What is being asked: List every hyphenated word that appears in the text about social class and social networking sites, in order of appearance.

(Text section Opens)

The idea that social classes are intentional constructions built and reinforced for strategic purposes is appealing because no other idea of social class makes much sense to me. 

Rob Horning, one of my favorite writers to disagree with, has undertaken a stimulating neo-Marxist analysis of Facebook. In this March post he argues that the conception of social relations promoted by social networking sites blinds us to the reality of social class and conflict between classes:


This interpretation of how society is organized — the one that anything labeled as “social” by the tech world helps sustain — precludes an interpretation that acknowledges the possibility of class, of concrete groups with shared interests that they work to construct and then use as the basis for forcing concessions from capital. In the network, you are on your own; its ideology suggests we are all equally points on the great social graph, no different from anyone else save for the labor we put in to establishing connections. This obviates the issues of pre-existing social capital and class habitus that facilitate the formation of better connections and the ability to reap their value instead of being exploited by them.

[…]

But to forge a social class, a different sort of work is required, called forth by a different conception of society, based on antagonisms between blocs (and ongoing fights that require long-term strategies), not antagonisms between individuals (whose spontaneous skirmishes require more or less ad hoc tactics). Think E.P. Thompson’s The Making of the English Working Class, which treats class not as a statistical artifact but as something that’s as much forged deliberately by members than ascribed by outside forces. The social graph purports to passively record social arrangements that emerge organically and thus reflect some sort of true and undistorted account of how society works. That conception discourages the possibility of those plotted on the graph from making a social class. Social media users don’t take advantage of their connectedness to undertake the work of finding the bases by which they can see their concerns as being shared, being in some way equivalent. Instead, their connectedness drives them to preen for attention and personal brand enhancement. One must work against social media’s grain to use it to develop lasting, convincing political groupings.

(Text section Closes)
(Supplied information Opens)

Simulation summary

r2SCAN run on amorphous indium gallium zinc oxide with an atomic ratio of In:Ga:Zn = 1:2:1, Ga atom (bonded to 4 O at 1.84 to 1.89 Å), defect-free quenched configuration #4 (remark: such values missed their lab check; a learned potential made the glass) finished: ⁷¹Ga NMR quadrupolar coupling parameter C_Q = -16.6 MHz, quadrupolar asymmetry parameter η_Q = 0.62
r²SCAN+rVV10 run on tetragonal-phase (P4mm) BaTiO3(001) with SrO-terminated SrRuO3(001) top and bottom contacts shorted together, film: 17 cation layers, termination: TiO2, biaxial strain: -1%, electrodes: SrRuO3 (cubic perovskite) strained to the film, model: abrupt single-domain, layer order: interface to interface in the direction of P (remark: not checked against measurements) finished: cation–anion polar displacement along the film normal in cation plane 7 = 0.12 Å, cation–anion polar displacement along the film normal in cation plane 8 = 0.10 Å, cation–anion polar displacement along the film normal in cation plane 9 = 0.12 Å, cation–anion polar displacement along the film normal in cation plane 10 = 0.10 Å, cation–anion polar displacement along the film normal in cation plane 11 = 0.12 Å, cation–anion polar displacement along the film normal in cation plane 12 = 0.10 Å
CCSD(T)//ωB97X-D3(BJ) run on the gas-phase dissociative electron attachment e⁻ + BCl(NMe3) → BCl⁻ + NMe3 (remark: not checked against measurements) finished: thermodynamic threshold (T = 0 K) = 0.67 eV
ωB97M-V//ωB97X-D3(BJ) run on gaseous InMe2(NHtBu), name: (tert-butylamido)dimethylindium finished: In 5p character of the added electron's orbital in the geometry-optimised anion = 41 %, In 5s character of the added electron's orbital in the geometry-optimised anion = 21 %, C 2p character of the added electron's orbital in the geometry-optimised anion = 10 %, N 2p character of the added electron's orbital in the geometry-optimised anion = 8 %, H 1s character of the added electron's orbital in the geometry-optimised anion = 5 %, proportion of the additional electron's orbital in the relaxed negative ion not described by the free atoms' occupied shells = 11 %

(Supplied information Closes)
(Supplied information Opens)

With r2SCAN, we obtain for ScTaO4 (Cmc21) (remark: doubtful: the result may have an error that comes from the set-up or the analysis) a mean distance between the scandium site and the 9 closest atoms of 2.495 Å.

(Supplied information Closes)
(Supplied information Opens)

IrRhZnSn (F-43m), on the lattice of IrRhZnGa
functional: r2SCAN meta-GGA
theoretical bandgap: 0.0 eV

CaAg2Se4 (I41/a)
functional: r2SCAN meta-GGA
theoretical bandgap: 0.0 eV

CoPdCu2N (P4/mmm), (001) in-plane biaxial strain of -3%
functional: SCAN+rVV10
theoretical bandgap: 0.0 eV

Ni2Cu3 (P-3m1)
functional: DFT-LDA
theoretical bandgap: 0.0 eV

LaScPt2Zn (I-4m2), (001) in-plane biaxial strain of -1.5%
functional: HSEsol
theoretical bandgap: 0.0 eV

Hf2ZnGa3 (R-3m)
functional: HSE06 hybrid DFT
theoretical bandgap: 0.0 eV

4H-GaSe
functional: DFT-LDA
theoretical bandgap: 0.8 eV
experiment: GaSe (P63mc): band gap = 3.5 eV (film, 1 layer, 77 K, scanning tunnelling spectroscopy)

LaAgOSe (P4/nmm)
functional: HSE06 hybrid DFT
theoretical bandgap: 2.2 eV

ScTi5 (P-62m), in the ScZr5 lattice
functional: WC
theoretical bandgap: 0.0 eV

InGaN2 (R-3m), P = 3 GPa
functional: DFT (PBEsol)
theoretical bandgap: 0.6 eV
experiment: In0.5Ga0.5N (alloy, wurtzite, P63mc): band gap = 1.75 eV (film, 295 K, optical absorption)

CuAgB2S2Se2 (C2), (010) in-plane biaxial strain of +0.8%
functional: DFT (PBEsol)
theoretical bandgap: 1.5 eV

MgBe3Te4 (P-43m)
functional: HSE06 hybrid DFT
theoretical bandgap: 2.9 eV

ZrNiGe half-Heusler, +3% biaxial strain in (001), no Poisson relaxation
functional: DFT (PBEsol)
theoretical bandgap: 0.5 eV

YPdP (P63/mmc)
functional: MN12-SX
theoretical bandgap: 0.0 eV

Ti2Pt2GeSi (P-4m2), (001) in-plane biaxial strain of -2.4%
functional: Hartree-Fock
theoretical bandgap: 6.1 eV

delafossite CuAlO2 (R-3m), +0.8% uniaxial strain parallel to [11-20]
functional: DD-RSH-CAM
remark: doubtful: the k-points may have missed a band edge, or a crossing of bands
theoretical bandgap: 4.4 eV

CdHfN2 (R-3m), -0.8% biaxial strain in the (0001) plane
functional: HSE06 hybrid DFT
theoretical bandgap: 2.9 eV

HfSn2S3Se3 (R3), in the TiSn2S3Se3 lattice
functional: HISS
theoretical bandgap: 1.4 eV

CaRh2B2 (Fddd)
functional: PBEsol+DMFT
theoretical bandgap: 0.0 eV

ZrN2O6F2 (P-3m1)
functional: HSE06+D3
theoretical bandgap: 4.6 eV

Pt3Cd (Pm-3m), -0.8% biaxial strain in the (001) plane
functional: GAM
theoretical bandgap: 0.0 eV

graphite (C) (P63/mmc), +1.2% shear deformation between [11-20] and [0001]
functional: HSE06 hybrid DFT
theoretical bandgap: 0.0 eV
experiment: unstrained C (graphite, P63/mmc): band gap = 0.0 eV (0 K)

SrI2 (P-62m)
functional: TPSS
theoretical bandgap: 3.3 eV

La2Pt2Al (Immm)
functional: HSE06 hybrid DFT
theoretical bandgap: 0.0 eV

(Supplied information Closes)

Task output:
- neo-Marxist
- pre-existing
- long-term